__Text passage__.
---

I was a little late to the Notion bandwagon when I started using it last year. It was a little tricky to get started but I watched many YouTube videos and figured it out. I have to admit I find it useful for keeping certain documents organised. So today I want to share how I use Notion to stay organised and also highlight some of the areas where Notion doesn’t work so well.
How I Use Notion To Stay Organised
What Is Notion
Notion is a piece of free productivity software. You could think of it as a series of linked pages which uses databases as a way to store information. One of the great things about Notion is how flexible it can be. Notion works very similar to the new block function in WordPress, this means you can create a blank page and add blocks for text, headings, databases, images and many more. You also have the option to integrate other elements such as Google Drive and Todoist
I started using Notion right around this time last year after handing in my final pieces of university work. It seemed like the perfect piece of software to help me get my life in order and keep track of all the little details a newly graduated student needs to remember. I originally set up my notion space to save my CV and track job applications. Though as you will see, the way I use Notion has evolved and after making the move to freelance work, this was no longer something I needed.
My Notion Set-Up
What I love about Notion is just how flexible it can be. If you do a quick search on Youtube you will find hundreds upon hundreds of different ways to use a Notion page. It could be a daily planner or notebook. Some people use it as a way to keep track of books they read. I have a page set up to track my finances. But some even use it as part of their business, using a Notion page to keep their clients up to date with progress on their projects.
I’m not going to lie, I found Notion to be a really difficult piece of software to use at first. There are all sorts of videos and blog posts online about Notion, but it still took me a long time to get my space set up. It’s one of the reasons why it’s taken me so long to write this post. What I’ve learned through experiments is that Notion works better for some things than others. Yes, you can use it as a notebook, but it isn’t set up for pure long-form writing. It works better as a database, where you can link pieces of information together and display them as kanban boards, calendars or even Gantt charts.
A replacement for Google Docs
It took some experimenting to figure out how I want to use my Notion space. There are some pages I set up which after a while I realised weren’t being used. Or that something else would work better. My reading tracker was one specific thing I found to not be of much use. Don’t get me wrong, I’ve watched far too many videos of people using Notion to organise their reading list. I love being able to tick off read books. But in this one instance, I found it didn’t work for me because it was giving me more to do. I organise my reading using Goodreads and I like it because my Kindle books update automatically. With Notion, I had to remember to open my reading tracker and keep it updated. In the end, it was easier to just use Goodreads.

---

__Task to complete__. According to the article on using Notion to stay organized, what two things was the author's Notion space originally set up to do?

---

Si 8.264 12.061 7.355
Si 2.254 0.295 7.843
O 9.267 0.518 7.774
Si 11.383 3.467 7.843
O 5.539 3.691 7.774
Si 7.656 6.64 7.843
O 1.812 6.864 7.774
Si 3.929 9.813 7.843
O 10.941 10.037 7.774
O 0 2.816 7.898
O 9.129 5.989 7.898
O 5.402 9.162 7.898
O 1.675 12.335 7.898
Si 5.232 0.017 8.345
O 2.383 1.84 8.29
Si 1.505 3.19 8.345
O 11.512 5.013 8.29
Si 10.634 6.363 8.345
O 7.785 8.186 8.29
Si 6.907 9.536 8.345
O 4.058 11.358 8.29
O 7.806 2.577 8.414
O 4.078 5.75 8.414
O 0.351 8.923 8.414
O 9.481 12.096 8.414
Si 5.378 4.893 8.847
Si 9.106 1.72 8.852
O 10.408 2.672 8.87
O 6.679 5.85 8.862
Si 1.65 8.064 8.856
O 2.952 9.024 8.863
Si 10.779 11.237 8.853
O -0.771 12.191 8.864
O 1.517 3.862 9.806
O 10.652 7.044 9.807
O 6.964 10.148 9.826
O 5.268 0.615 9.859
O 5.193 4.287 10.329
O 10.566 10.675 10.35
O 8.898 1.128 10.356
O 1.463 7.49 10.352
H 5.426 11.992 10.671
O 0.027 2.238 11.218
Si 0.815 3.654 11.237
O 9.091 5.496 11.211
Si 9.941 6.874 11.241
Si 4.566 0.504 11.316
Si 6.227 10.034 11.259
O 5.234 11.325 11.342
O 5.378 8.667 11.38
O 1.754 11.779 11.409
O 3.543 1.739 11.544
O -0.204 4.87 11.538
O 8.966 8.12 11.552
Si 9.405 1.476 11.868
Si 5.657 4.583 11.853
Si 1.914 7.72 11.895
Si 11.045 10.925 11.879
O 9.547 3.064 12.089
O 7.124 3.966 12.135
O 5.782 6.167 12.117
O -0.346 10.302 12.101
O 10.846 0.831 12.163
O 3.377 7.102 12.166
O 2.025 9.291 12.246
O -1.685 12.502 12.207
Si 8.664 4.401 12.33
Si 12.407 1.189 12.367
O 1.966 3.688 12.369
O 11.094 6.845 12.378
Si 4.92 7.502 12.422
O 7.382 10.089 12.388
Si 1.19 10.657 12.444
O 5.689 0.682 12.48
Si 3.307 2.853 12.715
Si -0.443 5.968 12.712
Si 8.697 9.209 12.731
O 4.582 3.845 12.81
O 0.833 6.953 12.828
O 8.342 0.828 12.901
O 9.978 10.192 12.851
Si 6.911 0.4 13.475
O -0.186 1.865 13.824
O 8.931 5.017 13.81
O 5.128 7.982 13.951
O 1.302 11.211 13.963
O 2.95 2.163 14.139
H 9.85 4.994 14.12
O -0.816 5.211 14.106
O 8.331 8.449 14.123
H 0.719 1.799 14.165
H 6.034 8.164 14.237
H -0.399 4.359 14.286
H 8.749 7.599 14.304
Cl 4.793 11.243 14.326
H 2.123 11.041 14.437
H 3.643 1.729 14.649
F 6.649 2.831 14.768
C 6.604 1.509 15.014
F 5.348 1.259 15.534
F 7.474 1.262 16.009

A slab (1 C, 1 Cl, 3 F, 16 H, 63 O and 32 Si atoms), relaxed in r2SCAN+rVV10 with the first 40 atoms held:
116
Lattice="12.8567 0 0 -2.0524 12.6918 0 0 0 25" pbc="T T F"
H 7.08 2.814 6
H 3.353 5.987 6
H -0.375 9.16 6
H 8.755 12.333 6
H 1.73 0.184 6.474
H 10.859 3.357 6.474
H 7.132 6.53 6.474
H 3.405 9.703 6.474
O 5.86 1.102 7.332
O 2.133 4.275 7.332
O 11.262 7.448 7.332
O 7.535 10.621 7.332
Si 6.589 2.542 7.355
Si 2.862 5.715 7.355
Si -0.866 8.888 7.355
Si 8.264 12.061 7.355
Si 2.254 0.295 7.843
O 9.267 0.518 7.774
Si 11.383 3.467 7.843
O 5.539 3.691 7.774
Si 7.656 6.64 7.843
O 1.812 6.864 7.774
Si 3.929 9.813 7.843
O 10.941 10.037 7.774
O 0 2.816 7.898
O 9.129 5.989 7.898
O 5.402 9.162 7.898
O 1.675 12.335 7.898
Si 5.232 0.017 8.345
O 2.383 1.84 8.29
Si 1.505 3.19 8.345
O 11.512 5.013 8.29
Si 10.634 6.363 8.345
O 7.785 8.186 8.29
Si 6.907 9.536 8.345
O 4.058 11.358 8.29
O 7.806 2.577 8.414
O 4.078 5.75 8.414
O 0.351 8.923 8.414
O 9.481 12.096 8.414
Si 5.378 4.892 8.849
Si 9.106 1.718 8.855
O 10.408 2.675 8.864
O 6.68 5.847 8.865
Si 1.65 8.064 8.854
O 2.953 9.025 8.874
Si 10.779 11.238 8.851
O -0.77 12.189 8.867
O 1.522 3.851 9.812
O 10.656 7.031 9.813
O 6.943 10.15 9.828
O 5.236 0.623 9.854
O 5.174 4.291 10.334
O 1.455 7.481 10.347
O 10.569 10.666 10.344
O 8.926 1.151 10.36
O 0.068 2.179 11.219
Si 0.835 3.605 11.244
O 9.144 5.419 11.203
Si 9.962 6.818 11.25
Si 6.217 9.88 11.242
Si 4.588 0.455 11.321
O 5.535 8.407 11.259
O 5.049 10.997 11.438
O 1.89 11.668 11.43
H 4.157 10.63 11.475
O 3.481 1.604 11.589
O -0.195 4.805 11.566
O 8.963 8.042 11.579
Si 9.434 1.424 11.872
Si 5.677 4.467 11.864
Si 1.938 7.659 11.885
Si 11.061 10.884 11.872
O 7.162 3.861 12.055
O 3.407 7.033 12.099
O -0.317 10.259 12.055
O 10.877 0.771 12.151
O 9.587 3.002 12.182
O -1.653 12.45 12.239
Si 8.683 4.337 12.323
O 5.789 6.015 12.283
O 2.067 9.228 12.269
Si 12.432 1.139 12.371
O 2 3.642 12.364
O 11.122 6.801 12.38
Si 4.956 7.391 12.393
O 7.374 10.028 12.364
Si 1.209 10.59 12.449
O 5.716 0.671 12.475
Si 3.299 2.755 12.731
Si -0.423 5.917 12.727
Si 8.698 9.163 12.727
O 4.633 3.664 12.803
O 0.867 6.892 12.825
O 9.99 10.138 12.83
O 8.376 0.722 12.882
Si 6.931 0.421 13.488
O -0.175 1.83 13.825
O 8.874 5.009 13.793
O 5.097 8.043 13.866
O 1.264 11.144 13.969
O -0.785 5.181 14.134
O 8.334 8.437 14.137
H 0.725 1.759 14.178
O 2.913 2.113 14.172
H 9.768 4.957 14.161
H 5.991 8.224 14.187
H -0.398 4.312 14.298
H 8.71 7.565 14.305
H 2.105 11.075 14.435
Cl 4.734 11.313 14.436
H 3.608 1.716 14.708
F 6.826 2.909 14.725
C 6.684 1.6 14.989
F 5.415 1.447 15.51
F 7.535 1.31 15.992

---

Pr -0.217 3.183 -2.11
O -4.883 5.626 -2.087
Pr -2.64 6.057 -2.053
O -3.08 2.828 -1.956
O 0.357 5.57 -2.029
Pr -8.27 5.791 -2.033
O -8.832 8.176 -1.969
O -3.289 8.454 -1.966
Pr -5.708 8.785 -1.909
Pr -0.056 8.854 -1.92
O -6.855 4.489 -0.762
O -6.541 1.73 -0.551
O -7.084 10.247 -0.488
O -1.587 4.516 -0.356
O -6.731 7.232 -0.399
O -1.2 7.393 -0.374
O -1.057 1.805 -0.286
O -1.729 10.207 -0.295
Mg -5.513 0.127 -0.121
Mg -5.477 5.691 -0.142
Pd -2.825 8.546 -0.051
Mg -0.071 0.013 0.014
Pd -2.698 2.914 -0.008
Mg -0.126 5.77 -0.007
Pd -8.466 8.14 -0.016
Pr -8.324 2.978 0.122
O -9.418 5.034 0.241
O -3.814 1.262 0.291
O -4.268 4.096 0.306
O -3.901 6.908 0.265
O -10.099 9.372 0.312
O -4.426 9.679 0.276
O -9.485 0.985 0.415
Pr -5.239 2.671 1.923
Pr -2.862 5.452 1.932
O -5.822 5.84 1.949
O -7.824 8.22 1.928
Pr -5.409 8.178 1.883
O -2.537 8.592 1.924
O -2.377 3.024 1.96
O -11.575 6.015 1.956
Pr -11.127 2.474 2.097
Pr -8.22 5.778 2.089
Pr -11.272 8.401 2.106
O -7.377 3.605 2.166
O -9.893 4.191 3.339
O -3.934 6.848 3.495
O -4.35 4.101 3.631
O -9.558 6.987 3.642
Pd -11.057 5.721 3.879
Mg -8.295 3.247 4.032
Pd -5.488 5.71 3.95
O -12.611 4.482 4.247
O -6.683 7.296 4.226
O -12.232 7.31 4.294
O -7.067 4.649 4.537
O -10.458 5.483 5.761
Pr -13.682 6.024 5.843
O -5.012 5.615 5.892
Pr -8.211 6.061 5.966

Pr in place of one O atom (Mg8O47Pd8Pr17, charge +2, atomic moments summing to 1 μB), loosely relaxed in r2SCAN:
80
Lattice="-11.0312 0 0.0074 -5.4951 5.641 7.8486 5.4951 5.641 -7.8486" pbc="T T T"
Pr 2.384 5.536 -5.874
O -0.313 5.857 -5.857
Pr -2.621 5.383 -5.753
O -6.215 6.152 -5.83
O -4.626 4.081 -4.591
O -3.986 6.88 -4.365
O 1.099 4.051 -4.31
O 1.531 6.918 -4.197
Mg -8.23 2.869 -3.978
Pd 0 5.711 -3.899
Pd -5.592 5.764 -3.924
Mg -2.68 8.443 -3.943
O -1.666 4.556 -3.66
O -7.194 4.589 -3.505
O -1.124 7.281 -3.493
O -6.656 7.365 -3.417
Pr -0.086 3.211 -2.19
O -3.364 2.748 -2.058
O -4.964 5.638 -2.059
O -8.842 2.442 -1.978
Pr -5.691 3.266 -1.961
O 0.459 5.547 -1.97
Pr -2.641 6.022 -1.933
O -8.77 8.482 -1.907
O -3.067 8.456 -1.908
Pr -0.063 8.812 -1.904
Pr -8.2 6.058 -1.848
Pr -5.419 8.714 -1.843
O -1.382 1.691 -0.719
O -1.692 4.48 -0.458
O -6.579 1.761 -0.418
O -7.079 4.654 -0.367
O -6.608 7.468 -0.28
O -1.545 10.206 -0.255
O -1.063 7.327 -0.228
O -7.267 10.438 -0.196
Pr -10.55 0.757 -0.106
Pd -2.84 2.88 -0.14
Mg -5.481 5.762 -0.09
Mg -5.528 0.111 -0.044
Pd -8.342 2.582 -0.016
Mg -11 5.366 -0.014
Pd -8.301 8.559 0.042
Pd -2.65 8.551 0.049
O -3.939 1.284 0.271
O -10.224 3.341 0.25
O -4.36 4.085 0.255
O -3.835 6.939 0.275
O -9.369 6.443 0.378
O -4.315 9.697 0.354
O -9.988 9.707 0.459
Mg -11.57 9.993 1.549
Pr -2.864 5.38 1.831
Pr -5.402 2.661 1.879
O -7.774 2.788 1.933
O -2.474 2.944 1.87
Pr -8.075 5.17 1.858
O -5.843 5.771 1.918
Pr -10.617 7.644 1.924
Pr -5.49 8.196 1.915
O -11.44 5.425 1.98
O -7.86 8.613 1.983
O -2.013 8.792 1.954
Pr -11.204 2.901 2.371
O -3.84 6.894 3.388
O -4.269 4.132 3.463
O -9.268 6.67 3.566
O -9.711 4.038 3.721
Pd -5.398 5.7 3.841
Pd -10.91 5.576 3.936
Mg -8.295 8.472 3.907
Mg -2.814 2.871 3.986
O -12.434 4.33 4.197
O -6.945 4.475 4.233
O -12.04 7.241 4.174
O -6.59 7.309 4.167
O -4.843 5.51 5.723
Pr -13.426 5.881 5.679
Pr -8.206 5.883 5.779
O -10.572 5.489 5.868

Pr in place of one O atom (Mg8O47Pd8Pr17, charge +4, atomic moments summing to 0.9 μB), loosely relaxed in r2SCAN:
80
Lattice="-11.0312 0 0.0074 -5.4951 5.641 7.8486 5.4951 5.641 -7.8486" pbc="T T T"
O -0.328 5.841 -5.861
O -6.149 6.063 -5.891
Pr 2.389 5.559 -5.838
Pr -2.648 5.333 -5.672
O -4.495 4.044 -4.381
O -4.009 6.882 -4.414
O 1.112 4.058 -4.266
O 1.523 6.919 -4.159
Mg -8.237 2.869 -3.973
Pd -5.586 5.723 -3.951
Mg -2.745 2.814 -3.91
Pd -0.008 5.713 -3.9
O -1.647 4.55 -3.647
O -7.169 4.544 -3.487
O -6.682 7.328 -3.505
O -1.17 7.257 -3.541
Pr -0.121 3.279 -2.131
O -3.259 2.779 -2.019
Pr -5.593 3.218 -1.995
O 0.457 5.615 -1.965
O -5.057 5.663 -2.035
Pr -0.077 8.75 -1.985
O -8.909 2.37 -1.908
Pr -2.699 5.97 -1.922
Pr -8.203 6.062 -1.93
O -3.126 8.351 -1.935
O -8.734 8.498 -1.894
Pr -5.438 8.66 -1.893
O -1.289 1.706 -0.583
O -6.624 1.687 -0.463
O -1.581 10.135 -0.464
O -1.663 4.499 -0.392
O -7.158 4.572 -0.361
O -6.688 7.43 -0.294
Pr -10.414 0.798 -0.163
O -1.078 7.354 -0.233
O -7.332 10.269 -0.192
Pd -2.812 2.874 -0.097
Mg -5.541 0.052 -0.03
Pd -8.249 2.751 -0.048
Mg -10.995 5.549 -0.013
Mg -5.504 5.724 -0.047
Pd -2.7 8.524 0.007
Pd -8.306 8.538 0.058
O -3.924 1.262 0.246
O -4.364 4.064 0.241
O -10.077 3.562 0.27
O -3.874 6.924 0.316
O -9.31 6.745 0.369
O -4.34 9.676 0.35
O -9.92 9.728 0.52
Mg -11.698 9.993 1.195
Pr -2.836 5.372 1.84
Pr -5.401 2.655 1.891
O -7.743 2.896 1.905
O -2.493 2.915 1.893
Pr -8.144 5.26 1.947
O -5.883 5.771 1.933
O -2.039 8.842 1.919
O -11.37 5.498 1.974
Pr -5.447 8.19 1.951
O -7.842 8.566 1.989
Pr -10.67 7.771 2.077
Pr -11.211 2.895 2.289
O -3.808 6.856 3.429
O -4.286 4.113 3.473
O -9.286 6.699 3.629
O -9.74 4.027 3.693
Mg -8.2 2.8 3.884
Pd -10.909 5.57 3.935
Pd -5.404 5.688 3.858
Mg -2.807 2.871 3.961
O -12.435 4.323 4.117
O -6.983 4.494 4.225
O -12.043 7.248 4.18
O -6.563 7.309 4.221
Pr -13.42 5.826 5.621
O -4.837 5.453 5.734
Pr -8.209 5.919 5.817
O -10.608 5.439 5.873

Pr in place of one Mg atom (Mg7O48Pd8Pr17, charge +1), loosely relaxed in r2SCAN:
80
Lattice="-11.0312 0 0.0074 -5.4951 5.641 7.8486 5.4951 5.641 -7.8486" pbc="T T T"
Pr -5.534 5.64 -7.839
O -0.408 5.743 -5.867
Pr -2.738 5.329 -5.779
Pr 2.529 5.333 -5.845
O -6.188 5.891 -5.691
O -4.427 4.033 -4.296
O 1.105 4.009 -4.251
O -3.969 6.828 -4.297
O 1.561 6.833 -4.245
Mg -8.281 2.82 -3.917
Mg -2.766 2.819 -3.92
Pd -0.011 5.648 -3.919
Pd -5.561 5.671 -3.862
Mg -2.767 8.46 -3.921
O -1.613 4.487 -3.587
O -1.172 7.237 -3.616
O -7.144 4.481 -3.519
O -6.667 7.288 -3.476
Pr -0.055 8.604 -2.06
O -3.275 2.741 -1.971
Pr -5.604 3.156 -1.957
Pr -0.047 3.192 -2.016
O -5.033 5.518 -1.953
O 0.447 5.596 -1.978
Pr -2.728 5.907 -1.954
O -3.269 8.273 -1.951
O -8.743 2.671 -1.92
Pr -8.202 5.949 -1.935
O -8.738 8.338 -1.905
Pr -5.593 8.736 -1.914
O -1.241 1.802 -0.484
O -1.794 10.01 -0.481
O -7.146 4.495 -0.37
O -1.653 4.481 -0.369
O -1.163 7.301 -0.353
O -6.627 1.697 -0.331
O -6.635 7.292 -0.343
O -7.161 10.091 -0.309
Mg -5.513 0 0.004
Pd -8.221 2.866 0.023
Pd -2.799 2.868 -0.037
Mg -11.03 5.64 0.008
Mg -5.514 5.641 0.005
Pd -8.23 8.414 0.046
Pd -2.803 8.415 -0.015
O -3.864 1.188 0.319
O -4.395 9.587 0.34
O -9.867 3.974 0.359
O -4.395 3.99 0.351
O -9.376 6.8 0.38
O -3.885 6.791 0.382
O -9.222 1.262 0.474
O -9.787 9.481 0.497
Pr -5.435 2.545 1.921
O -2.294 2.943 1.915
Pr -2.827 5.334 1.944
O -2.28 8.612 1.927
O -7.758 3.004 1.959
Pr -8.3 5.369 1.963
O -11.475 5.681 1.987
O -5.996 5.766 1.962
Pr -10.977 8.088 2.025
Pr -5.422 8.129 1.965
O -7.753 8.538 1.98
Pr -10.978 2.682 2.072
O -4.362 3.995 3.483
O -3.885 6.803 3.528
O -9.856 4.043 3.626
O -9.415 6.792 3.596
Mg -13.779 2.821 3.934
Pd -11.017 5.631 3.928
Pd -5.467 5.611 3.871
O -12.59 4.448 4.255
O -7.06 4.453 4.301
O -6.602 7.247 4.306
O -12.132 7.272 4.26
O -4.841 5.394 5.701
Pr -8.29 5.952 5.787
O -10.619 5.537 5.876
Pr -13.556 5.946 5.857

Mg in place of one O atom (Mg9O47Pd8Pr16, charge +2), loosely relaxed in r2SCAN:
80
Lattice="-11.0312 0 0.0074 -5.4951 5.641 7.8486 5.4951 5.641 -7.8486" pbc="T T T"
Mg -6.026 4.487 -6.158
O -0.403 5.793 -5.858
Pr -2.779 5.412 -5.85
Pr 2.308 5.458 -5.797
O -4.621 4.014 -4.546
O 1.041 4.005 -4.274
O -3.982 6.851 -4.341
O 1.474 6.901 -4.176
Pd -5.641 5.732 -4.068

---

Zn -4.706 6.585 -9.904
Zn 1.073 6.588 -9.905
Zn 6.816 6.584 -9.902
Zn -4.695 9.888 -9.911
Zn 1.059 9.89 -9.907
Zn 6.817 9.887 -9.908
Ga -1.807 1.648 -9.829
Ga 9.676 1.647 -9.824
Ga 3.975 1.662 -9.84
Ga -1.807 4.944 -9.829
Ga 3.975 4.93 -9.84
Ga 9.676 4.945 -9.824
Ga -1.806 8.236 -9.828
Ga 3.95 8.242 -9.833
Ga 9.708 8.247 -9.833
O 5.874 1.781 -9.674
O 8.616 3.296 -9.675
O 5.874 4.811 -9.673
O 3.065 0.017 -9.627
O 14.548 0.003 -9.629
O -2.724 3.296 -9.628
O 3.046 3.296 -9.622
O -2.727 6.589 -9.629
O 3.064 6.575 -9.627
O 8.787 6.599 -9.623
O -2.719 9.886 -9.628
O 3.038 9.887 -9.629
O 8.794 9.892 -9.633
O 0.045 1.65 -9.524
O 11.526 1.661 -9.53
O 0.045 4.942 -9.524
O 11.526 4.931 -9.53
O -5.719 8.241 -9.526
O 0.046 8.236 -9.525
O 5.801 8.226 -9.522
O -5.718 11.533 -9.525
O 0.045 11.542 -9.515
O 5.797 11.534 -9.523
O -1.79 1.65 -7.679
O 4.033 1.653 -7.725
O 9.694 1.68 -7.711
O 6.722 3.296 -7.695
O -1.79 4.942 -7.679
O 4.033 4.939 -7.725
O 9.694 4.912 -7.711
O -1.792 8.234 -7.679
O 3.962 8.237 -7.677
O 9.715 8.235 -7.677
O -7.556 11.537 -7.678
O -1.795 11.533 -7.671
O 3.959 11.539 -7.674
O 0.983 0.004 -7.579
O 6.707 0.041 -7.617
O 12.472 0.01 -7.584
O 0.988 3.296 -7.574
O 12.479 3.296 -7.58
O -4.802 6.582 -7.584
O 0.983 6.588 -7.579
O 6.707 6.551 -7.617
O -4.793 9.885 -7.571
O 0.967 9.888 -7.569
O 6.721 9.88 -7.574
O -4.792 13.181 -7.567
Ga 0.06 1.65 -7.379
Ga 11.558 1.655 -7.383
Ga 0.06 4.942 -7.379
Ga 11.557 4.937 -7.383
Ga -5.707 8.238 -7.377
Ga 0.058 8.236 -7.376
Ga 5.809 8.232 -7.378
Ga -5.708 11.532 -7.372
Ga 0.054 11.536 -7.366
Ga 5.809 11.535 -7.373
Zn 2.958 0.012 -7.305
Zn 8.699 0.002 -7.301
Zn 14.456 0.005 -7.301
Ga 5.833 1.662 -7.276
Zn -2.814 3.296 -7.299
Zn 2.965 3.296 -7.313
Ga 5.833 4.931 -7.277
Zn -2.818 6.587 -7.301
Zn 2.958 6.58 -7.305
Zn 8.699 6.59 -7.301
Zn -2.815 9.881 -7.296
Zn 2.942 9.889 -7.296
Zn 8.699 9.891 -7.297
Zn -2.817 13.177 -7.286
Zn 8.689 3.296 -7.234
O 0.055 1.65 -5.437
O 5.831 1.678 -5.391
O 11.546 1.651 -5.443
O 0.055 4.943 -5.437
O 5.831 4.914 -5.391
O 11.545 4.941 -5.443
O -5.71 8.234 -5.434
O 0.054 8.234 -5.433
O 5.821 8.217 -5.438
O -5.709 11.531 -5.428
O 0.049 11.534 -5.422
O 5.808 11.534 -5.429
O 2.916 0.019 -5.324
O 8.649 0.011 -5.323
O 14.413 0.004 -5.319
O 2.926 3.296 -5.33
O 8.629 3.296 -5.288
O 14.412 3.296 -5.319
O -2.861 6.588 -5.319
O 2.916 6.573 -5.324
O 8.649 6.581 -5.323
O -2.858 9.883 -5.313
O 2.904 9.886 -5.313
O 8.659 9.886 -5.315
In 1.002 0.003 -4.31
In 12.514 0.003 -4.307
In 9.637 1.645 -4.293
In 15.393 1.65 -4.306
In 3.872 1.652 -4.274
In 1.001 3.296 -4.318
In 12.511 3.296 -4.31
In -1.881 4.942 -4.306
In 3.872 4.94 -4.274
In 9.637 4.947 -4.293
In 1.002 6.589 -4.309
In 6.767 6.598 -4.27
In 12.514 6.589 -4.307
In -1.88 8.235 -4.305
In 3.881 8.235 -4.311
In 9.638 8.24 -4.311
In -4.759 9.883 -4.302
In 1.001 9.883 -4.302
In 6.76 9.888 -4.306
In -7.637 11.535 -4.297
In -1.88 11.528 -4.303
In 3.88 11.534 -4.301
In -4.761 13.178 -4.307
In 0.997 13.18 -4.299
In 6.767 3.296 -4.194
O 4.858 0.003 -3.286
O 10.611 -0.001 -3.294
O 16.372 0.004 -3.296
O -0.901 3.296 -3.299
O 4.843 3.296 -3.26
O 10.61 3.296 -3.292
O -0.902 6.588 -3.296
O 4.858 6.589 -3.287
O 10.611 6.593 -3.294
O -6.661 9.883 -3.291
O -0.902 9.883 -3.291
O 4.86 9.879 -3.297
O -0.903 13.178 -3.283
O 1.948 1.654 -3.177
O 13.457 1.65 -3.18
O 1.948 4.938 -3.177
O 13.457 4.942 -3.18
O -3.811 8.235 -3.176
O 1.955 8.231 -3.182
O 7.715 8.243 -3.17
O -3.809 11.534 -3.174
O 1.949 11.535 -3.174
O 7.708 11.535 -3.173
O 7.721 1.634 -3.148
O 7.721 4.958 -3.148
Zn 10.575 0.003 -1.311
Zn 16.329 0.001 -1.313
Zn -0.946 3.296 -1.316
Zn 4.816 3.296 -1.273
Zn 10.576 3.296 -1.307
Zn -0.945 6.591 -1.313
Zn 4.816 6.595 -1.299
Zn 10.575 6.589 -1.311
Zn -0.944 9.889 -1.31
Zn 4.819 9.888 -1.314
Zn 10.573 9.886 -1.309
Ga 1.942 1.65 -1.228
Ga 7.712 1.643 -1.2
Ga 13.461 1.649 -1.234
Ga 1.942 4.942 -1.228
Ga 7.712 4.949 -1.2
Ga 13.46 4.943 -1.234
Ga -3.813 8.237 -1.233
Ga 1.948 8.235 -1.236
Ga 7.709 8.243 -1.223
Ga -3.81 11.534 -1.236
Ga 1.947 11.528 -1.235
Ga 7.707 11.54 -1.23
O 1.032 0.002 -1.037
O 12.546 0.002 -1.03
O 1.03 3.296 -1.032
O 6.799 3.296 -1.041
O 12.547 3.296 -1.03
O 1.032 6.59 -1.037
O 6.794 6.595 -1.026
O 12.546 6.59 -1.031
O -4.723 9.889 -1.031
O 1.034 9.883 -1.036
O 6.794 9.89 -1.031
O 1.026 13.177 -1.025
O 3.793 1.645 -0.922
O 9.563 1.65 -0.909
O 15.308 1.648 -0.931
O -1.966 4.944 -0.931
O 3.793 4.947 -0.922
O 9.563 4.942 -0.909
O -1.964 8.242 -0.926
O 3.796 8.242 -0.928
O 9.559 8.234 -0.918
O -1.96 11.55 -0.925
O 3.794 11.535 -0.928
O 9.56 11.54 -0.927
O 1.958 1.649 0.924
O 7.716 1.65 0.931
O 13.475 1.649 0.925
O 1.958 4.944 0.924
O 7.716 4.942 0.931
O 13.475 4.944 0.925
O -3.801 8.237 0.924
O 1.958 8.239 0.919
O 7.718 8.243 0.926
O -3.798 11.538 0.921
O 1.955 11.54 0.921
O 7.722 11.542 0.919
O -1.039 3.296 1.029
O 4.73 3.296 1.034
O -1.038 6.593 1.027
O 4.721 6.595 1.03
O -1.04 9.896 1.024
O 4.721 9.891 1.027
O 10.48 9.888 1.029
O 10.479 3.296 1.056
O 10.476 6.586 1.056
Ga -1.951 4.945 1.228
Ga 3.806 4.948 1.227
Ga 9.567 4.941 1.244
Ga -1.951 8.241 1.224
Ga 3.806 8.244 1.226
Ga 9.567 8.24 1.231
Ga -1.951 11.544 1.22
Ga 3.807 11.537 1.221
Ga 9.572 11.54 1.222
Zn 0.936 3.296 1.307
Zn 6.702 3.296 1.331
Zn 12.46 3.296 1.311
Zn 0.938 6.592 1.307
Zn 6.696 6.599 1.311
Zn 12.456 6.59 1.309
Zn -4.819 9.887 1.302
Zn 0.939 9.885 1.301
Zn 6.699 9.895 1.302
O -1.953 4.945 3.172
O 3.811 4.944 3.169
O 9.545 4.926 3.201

---

__Exercise result__. Save the author's CV and track job applications.